My first inclination was that it couldn't find ucx. So I loaded that module
and re-ran it. I get the exact same error message. I'm still checking if
the ucx module gets loaded when I run via Slurm, but mdtest ran without
issue. But I'm checking that.

Any thoughts?

Thanks!

Jeff


Re: [OMPI users] [EXTERNAL] Helping interpreting error output

2024-04-16 Thread Pritchard Jr., Howard via users
Hi Jeffrey,

I would suggest trying to debug what may be going wrong with UCX on your DGX 
box.

There are several things to try from the UCX faq - 
https://openucx.readthedocs.io/en/master/faq.html

I’d suggest setting the UCX_LOG_LEVEL environment variable to info or debug and 
see if UCX says something about what’s going wrong.

Also add --mca plm_base_verbose 10 to the mpirun command line.
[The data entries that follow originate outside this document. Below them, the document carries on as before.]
{"formula": "ZrHfSeO5", "sg": "Pm", "case": "-1.5% uniaxial deformation along [010]", "xc": "r²SCAN+D3(BJ)", "strain-induced change in total energy [meV/atom]": 2.849, "σ (uniaxial, tension positive) [GPa]": -4.496}
{"formula": "β-Ta2N", "case": "-1.5% biaxial strain parallel to (0001)", "xc": "DFT (r2SCAN)", "remark": "doubtful", "strain-induced change in total energy [meV/atom]": 9.089}
{"formula": "B2 CoFe", "sg": "Pm-3m", "case": "+1.6% uniaxial strain along [001], other dimensions held", "xc": "EAM (force field)", "strain-induced change in total energy [meV/atom]": 1.991, "σ (uniaxial, tension positive) [GPa]": 3.474}
{"formula": "TlInCl6", "sg": "C2", "case": "-2.4% biaxial strain in the (001) plane", "xc": "r²SCAN+D3(BJ)", "strain-induced change in total energy [meV/atom]": 6.034, "mean in-plane normal stress in the tension-positive convention [GPa]": -1.360}
{"formula": "BaSi2", "sg": "P4332", "case": "+1.5% biaxial strain in the (001) plane", "xc": "DFT (r2SCAN)", "strain-induced change in total energy [meV/atom]": 3.447, "mean in-plane normal stress in the tension-positive convention [GPa]": 1.477}
{"formula": "SnLi2GeS4", "sg": "Cm", "case": "-0.5% biaxial strain parallel to (100)", "xc": "DFT (r2SCAN)", "strain-induced change in total energy [meV/atom]": 0.313, "mean in-plane normal stress in the tension-positive convention [GPa]": -0.430}
{"formula": "Fe3Al", "sg": "I4/mmm", "case": "-3% biaxial strain in the (001) plane", "xc": "SevenNet-l3i5 (machine-learned potential)", "strain-induced change in total energy [meV/atom]": 4.335, "mean in-plane normal stress in the tension-positive convention [GPa]": -0.879}
{"formula": "Ga3Al5As8", "sg": "Cm", "case": "+0.75% uniaxial strain along [001]", "xc": "GFN1-xTB (tight binding)", "strain-induced change in total energy [meV/atom]": 0.309, "σ (uniaxial, tension positive) [GPa]": 0.587}
{"formula": "CuBa2O3", "sg": "Immm", "case": "-2.4% uniaxial deformation along [010]", "xc": "PET-OMAD-S (machine-learned potential)", "strain-induced change in total energy [meV/atom]": 3.805, "σ (uniaxial, tension positive) [GPa]": -3.029}
{"formula": "PoSe2", "sg": "R-3m", "case": "+3% uniaxial deformation along [1-100]", "xc": "DFT-LDA", "strain-induced change in total energy [meV/atom]": 3.823, "σ (uniaxial, tension positive) [GPa]": 1.503}
{"formula": "Ag3AsO4", "sg": "R3c", "case": "-1% uniaxial deformation along [11-20]", "xc": "hybrid DFT (HSE06)", "remark": "doubtful", "strain-induced change in total energy [meV/atom]": 0.219, "σ (uniaxial, tension positive) [GPa]": -0.417}
{"formula": "In4BAs3Sb2", "sg": "R3m", "case": "+0.5% biaxial strain parallel to (11-20)", "xc": "DFT (PBEsol)", "strain-induced change in total energy [meV/atom]": 0.393, "mean in-plane normal stress in the tension-positive convention [GPa]": 0.524}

DFT results

tetragonal Mg$_5$RhCu (space group P4/mmm) by hybrid DFT (HSE06) (remark: without LO-TO splitting) => highest phonon wavenumber at q = 0 (without LO–TO splitting) 311 cm⁻¹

Computed values

When LaZnNb2O7Cl in P4/mmm is calculated with HSE, the computed band gap is 3.00 eV.
When Nb3Au in Pm-3n (-3.6% biaxial strain in the (001) plane, other dimensions held) is calculated with AM05, the computed band gap is 0.00 eV. In experiments on unstrained Nb3Au (A15, Pm-3n), the band gap is 0 eV (a metal, no gap).
We ran HSE on Cd5OSe4 in I-4m2 (on the lattice of Cd5OS4) and found that its computed band gap is 1.43 eV.
We ran r2SCANh on Sb₄Ta₂O₁₁ in P1̄ and found that its computed band gap is 3.69 eV.
When C16F8I2 in P21/c is calculated with DD-r2SCANH, the computed band gap is 4.00 eV.
When CdTiO3 in Pnma is calculated with B3PW91, the computed band gap is 3.97 eV. Experiment gives it a band gap of 2.8 eV (powder, diffuse reflectance).
We ran evGW@r2SCAN on CsHgAlCl₆ in P312 and found that its computed band gap is 6.18 eV.
We ran GGA-PBEsol on spinel copper thiochromite (starting from the I41/amd structure) and found that its computed band gap is 0.00 eV. Measurements on it find a band gap of 0 eV (spinel, metallic, no gap).
We ran HISS on body-centered cubic vanadium metal (under uniaxial strain of +2.25% in the [111] direction) and found that its computed band gap is 0.00 eV. When unstrained V (Im-3m) is measured, the band gap is 0 eV (a metal, no gap).
We ran r2SCAN+D3(BJ) on C₃H₁₂TlN in R3m (at 3 GPa) and found that its computed band gap is 4.59 eV.
We ran GGA-PBEsol on InFeB₂O₆ in R3̄ (magnetic configuration: parallel) (remark: doubtful) and found that its computed band gap is 0.67 eV.
When KTlO in C2/m (under uniaxial strain of -0.8% in the [100] direction) is calculated with evGW@r2SCAN, the computed band gap is 2.54 eV.
When MnBiAsO₅ in P1̄ is calculated with HSE, the computed band gap is 3.78 eV.
When TiSn₂Te₆ in R3̄ is calculated with OFR2, the computed band gap is 0.00 eV.
When CrRh₂Te₄ in C2/m (-3% biaxial strain parallel to (100)) is calculated with HSE, the computed band gap is 0.00 eV.
When Y₃Al₃Ta₂O₁₄ in C2 is calculated with HSE, the computed band gap is 5.04 eV.
We ran PBEsol+U on YB₂C in Pmma and found that its computed band gap is 0.00 eV.
We ran HSE on MgSn5Se6 in C2/m and found that its computed band gap is 0.50 eV.
We ran WC on PuCo2Si2 in Fmmm and found that its computed band gap is 0.00 eV.
When HfSnMo₂O₁₀ in P1̄ is calculated with DD-RSH-CAM, the computed band gap is 5.87 eV.
When ordered NbCoSi₀.₅Ge₀.₅ in P4̄m2 (under uniaxial strain of +1.2% in the [001] direction) is calculated with DD-r2SCANH, the computed band gap is 1.39 eV.
We ran B3PW91 on ilmenite magnesium metatitanate (under uniaxial strain of -3% in the [0001] direction) and found that its computed band gap is 5.58 eV. Experiment gives unstrained MgTiO3 (geikielite, R-3) a band gap of 3.7 eV.
When K2CdSiS4 in I-42m (on the lattice of Ag2CdSiS4) is calculated with HSE, the computed band gap is 2.97 eV.
When scrutinyite-type stannic oxide (under uniaxial strain of -1.2% in the [001] direction) is calculated with HSE, the computed band gap is 3.25 eV. Experimentally, SnO2 (Pbcn) has a band gap of 3.74 eV (film, optical transmission).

DFT results

Ga3 Ti1 in Pm-3m, cubic, (111)-oriented surface, 6.8-Å-thick slab by r2SCAN+SOC (remark: doubtful: it includes the strain energy of another functional's geometry) => surface energy σ 0.68 J/m2
hexagonal-diamond Ge, (0001)-oriented surface, 16.7 Å film with H-terminated surfaces by PET-OMAD-S (machine-learned potential) => surface energy γ relative to the bulk crystal and gas-phase H2 0.270 J/m2
LuNi2B2C in I4/mmm, neutral C vacancy, 30-atom cell by DFT-PBE => density of electronic states g(E) within roughly 0.4 eV on either side of the Fermi level 0.396 states/eV per atom
C1 V1 W1 in Pmn2_1, orthorhombic by PET-OMat-S (machine-learned potential) => mean atomic volume 11.8 Å3/atom
Cd1 Mg1 in P3m1, trigonal, neutral Cd-site vacancy (VCd) (site 3 of 3), Mg-rich environment, 24 atoms per supercell by MACE-MPA-0 (machine-learned potential) => E_f 0.51 eV
S1 Ta1 Te3 W1, freestanding sheet by DFT (LDA) (remark: doubtful: it includes the strain energy of another functional's geometry) => alloy formation energy referenced to the corresponding TaWS4 and TaWTe4 sheets 23.35 meV atom⁻¹
WC-type VN in P-6m2, (11-20) surface, 4.1 Å film by DFT-PBEsol => electron work function 4.06 eV [expt.: VN (Fm-3m): work function 2.75 eV (thermionic emission)]
Hf1 O4 Ti1 in C2/m, monoclinic by DFT-r2SCAN => lattice parameter a 12.63 Å, length of lattice vector b 3.851 Å, lattice constant c 6.761 Å, density 6.123 g/cm^3, average distance from each atom to its closest neighbor 1.903 Å, cell angle beta (conventional cell) 106.7 deg [expt.: Hf1 O4 Ti1 (Pbcn): density 7.21 g/cm³]
Cd2 S1 Se1 in P-4m2, tetragonal by PET-OMat-S+D3(BJ) (machine-learned potential) => alloy formation enthalpy from the F-43m parent compounds CdS and CdSe 5.119 meV atom⁻¹
Cl1 Fe1 I3 Mg1, freestanding sheet by DFT-PBEsol => electron work function 4.95 eV
S4 Ta1 W1 in Pmma, orthorhombic by PBE+D3(BJ) => bulk modulus B0 61 GPa
As2 Be1 Sn1 in R3m, rhombohedral by PET-MAD-S 1.6 (machine-learned potential) (remark: without LO-TO splitting) => top zone-centre optical mode 457 cm-1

Computed values

MgO, hydrogen at an interstitial site adjacent to hydrogen at an interstitial site (H_i–H_i), charge 0, atom: Mg with 2 H at 1.84 to 1.98 Å and 5 O at 2.00 to 2.19 Å, 1.8 Å from the defect by PBEsol ΔSCF on r2SCAN geometries (remark: such values missed their lab check, which had only other elements; the frozen core may make Mg's shifts 10 to 20% too large) → binding-energy shift of the Mg 2p photoemission peak from its position in the defect-free material 0.32 eV
ZnO, aluminum atom occupying a zinc lattice site adjacent to a magnesium atom occupying a zinc lattice site (Al_Zn–Mg_Zn), charge +1, atom: Mg with 4 O at 1.95 to 2.01 Å, part of the defect by PBEsol ΔSCF on r2SCAN geometries (remark: such values missed their lab check, which had only other elements; the frozen core may make Mg's shifts 10 to 20% too large) → ΔE_B(Mg 2p) relative to Mg_Zn (q = 0) 0.58 eV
DFT results

Q: What does DFT-r2SCAN give for Pb2ZrTiO6 (P4/mmm) (remark: doubtful)?
A: The direction-averaged hole mass m_h (harmonic mean) is 0.487 m_e.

{"formula": "LuMnO3", "sg": "P63cm", "xc": "vdW-DF-cx", "atomic volume [Å³/atom]": 11.7, "measured": "volume = 11.96 Å³/atom (293 K, diffraction)"}
{"formula": "ulexite (NaCaB₅O₆(OH)₆·5H₂O)", "xc": "DFT-r2SCAN", "rigidity modulus μ of the isotropic aggregate [GPa]": 19.0, "isotropic Young's modulus [GPa]": 48.9, "Poisson's ratio of a randomly oriented polycrystal": 0.288, "C12 [GPa]": 17.7, "C13 [GPa]": 20.0, "C33 [GPa]": 66.7}
{"formula": "rhombohedral Cr₂O₃", "sg": "R3̄c", "xc": "BLYP", "static dielectric constant": 15.5, "measured": "static permittivity = 11.9"}
{"formula": "orthorhombic BaAg₂SnS₄", "sg": "I222", "xc": "B3LYP", "E_f [eV atom⁻¹]": -0.93}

Have you used DGX boxes with only a single NIC successfully?

Howard


From: users  on behalf of Jeffrey Layton via 
users 
Reply-To: Open MPI Users 
Date: Tuesday, April 16, 2024 at 12:30 PM
To: Open MPI Users 
Cc: Jeffrey Layton 
Subject: [EXTERNAL] [OMPI users] Helping interpreting error output

Good afternoon MPI fans of all ages,

Yet again, I'm getting an error that I'm having trouble interpreting. This 
time, I'm trying to run ior. I've done it a thousand times but not on an NVIDIA 
DGX A100 with multiple NICs.

The ultimate command is the following:


/cm/shared/apps/openmpi4/gcc/4.1.5/bin/mpirun --mca btl '^openib' -np 4 -map-by 
ppr:4:node --allow-run-as-root --mca btl_openib_warn_default_gid_prefix 0 --mca 
btl_openib_if_exclude mlx5_0,mlx5_5,mlx5_6 --mca plm_base_verbose 0 --mca plm 
rsh /home/bcm/bin/bin/ior -w -r -z -e -C -t 1m -b 1g -s 1000 -o /mnt/test


It was suggested to me to use these MPI options. The error I get is the 
following.

--
A requested component was not found, or was unable to be opened.  This
means that this component is either not installed or is unable to be
used on your system (e.g., sometimes this means that shared libraries
that the component requires are unable to be found/loaded).  Note that
Open MPI stopped checking at the first component that it did not find.

Host:  dgx-02
Framework: pml
Component: ucx
--
--
It looks like MPI_INIT failed for some reason; your parallel process is
likely to abort.  There are many reasons that a parallel process can
fail during MPI_INIT; some of which are due to configuration or environment
problems.  This failure appears to be an internal failure; here's some
additional information (which may only be relevant to an Open MPI
developer):

  mca_pml_base_open() failed
  --> Returned "Not found" (-13) instead of "Success" (0)
--
[dgx-02:2399932] *** An error occurred in MPI_Init
[dgx-02:2399932] *** reported by process [2099773441,3]
[dgx-02:2399932] *** on a NULL communicator
[dgx-02:2399932] *** Unknown error
[dgx-02:2399932] *** MPI_ERRORS_ARE_FATAL (processes in this communicator will 
now abort,
[dgx-02:2399932] ***and potentially your MPI job)


My first inclination was that it couldn't find ucx. So I loaded that module and 
re-ran it. I get the exact same error message. I'm still checking if the ucx 
module gets loaded when I run via Slurm, but mdtest ran without issue. But I'm 
checking that.

Any thoughts?

Thanks!

Jeff